In Australia the problem of expatriation shifted with the generations, as the country struggled out from under its colonial past and sought a new identity for itself. Peter Porter, who left for England in 1951 and worked to become a British if not a specifically metropolitan London man of letters, represented one answer to the problem of provincialism: leave the province and attach yourself to the cultural life at the centre. Thousands of other Australians did the same in the decade after the Second World War; Martin’s parents among them.
Many returned after a few years of struggle overseas to continue their work at home. Much earlier, Henry Lawson and Christopher Brennan had been part of that melancholy caravan; later and more resilient voyagers were Patrick White and David Malouf. Others returned when their main work was almost finished: Christina Stead was one; George Johnston, in a way, could be seen as another.
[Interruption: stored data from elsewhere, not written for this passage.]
First-principles data

## Br⁻ formation from gaseous SnOBr by electron-induced ion-pair dissociation, leaving SnO⁺
r2SCAN-D4//ωB97X-D3(BJ) results
remark: not checked against measurements
thermochemical threshold Eth(0 K): 7.87 eV

## rock-salt TiN in Fm-3m, O migration by the interstitial mechanism, path: the lowest for long-range travel
RPBE results
remark: not checked against measurements
ΔP_min, lowest principal value of the transition-state elastic dipole tensor less the orientational average of the ground-state one (P > 0 for expansion): -0.7 eV
intermediate principal value of the saddle-point elastic dipole tensor relative to the orientation-averaged ground state (positive = expansive): -0.7 eV
ΔP_max, largest principal elastic dipole of the transition state after subtracting the orientation-averaged ground-state dipole (positive for dilatation of the crystal): 5.6 eV

## diamond cubic Si in Fd-3m, As on Si's site next to Ga on Si's site, in its lowest form at each charge
HSE06 results
principal value of the isotropic elastic dipole tensor, P, for q = 0 (positive = expansive): 3.3 eV

## Ni + As system (two neutral atoms in free space), zero of energy at infinitely separated atoms, lowest electronic state obtained
scalar-relativistic PBE0 results
remark: not checked against measurements
interaction potential at an internuclear distance of 2 Å: -1.919 eV

## amorphous Si3N4 with 4.3 NH2 and 4.3 NH per nm², bis(tert-butylimido)bis(dimethylamido)molybdenum adsorbed on a full inhibitor layer of acetylacetone (enol) (bound by Hacac + NH2* → C5H7O2* + NH3; 3.4 per nm²), 1.16 nm² cell
transition-state theory on optB88-vdW//r2SCAN+rVV10 results
remark: not checked against measurements; crowded by its periodic images; one patch of a glass that a learned potential made; the slab has a lower form; with estimated vibrations
Arrhenius activation energy for molecular desorption (250 °C): 1.07 eV
log10[k_des,mol (s⁻¹)] at 150 °C: 6.9
log10[k_des,mol (s⁻¹)] at 250 °C: 9.4
log10[k_des,mol (s⁻¹)] at 350 °C: 11.0

## amorphous 4:2:3 indium-gallium-zinc oxide, Ga atom (bonded to 4 O at 1.81 to 1.92 Å), pristine structure from quench run 5
HSE06 on r2SCAN geometries results
remark: such values missed their lab check; a learned potential made the glass
⁷¹Ga quadrupole coupling C_Q (eQV_zz/h): -20.4 MHz

## gaseous RhMe2, name: dimethylrhodium
r2SCAN-D4//ωB97X-D3(BJ) results
remark: not checked against measurements
vertical ionization energy: 7.93 eV
vertical electron affinity EA_v: 0.87 eV
adiabatic EA: 0.97 eV
VDE (anion): 0.91 eV

## the reaction 3 Ir(s) + SiH4(g) → Ir3Si(s) + 2 H2(g)
RPBE//rev-vdW-DF2 results
remark: not checked against measurements
electronic energy of reaction: -1.46 eV
ΔG_rxn (200 °C, each gas at 1 bar): -1.98 eV
ΔG_rxn (300 °C, each gas at 1 bar): -2.08 eV
ΔG_rxn (400 °C, each gas at 1 bar): -2.18 eV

ZrTiC₂ [R-3m] by r²SCAN -> D_calc 5.83 g/cc, energy relative to competing phases 65 meV per atom, cohesive energy per atom 7.32 eV/atom, DOS at the Fermi level 0.13 per eV per atom
SrTi₄(PO₄)₆ [R-3] by r²SCAN+U -> D_calc 3.11 g/cc, energy relative to competing phases -17 meV per atom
DFT results

1. monoclinic sodium bismuth indium oxide (Na4BiInO6) (space group C2, No. 5): r²SCAN first-order pressure coefficient of the electronic gap 43.2 meV/GPa, theoretical derivative of the band gap with respect to ln V -3.50 eV, theoretical rate of change of the minimum vertical gap with the natural logarithm of volume -3.58 eV, bulk modulus (K) 80.9 GPa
Calculated properties

- ramsdellite TiO2, Re replacing Ti (ReTi), on 1 of 8 sublattice sites: PBEsol (remark: doubtful) calculated widest gap in the density of states around EF 1.774 eV; vs lab value: undoped TiO2 (phase not stated): band gap 3.2 eV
Computed values

B2Se2ClF [Amm2]
functional: PBEsol
remark: doubtful: it includes the strain energy of another functional's geometry
BSeF–BSeCl mixing energy (Amm2 endmembers as reference): -6.139 meV/atom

{"compound": "tin monoarsenide", "space_group": "I4mm", "method": "PET-OMat-S (machine-learned potential)", "formation energy [eV/atom]": -0.1}
{"compound": "Ga2S2Se3", "space_group": "Cm", "method": "HSE06", "formation energy [eV/atom]": -0.4}
{"compound": "AsIn4K4P3", "space_group": "P1", "method": "r²SCAN", "formation energy [eV/atom]": -0.5}
{"compound": "WRu3Si2", "space_group": "P4/mmm", "method": "MS1", "remark": "doubtful: it includes the strain energy of another functional's geometry", "formation energy [eV/atom]": -0.5}
{"compound": "C2Hf3N2Zr", "space_group": "C2/m", "method": "r²SCAN+SOC", "remark": "doubtful: it includes the strain energy of another functional's geometry", "formation energy [eV/atom]": -1.6}
{"compound": "Cu2S5Sb2", "space_group": "C2/m", "method": "r²SCAN+D3(BJ)", "formation energy [eV/atom]": -0.3}
{"compound": "Pt2S2Se4Sn", "space_group": "C2/m", "method": "r²SCAN+D3(BJ)", "formation energy [eV/atom]": -0.5}
{"compound": "Mg4GaSn5", "space_group": "P4/mmm", "method": "MS-B86bl", "remark": "doubtful: it includes the strain energy of another functional's geometry", "formation energy [eV/atom]": -0.1}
{"compound": "V2ZrSnH2", "space_group": "Pmm2", "method": "PET-OMat-S (machine-learned potential)", "remark": "doubtful; without LO-TO splitting", "highest phonon wavenumber at q = 0 (without LO–TO splitting) [cm^-1]": 1034}
{"compound": "Sn3SSeTe", "space_group": "P3m1, No. 156", "method": "SevenNet-l3i5 (machine-learned potential)", "remark": "without LO-TO splitting", "highest phonon wavenumber at q = 0 (without LO–TO splitting) [cm^-1]": 189}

And looking at expatriation from the other side of the fence, many people left their homes abroad and migrated to Australia, and then began a career as writers in an alien environment: Dimitris Tsaloumas, David Martin, Andrew Riemer, Douglas Stewart, Ania Walwicz — they number in the hundreds.
Martin was one of these migrants, too, and it helps to remember how foreign he was. When he stepped ashore in Sydney in 1964 it was to confront a culture in transformation, one he had not seen since he was a child of three. The Greek translations in this collection, and the Greek scenery and artifacts that decorate the poems Martin wrote in English, mark the importance of this “foreign” theme. It was a strong presence in his work from his teenage years, when he began translating Greek folk poems, to the last year of his life, when he was engaged on a biographical novel about the revolutionary General Makriyannis, who taught himself to read and write his own language, Greek, in middle age. (See the section titled “From the draft of ‘The Good General’”).
And as with all migrant writing, the traces of the other culture are borne on an undercurrent of loss; a loss that in Martin’s case had grown more painful with the death of his parents and then his sister.
During 1979 Martin met Roseanne Bonney. She was nearly ten years older than Martin, and had a career of her own as a criminologist, and two teenage children. The relationship may have seemed unlikely to Martin’s friends, but they fell in love and were soon living together. They married three years later, in October 1982. Martin developed an immediate affection for his step-children, and settled happily into the inner-city life of the Sydney suburb of Darlinghurst, where Roseanne had a house.
In May 1979 the Literature Board of the Australia Council offered him a Special Purpose Grant of $3,000. He had applied for the grant to enable him to do further work on the biography of his parents, and he left for Greece with Roseanne to do research for the book.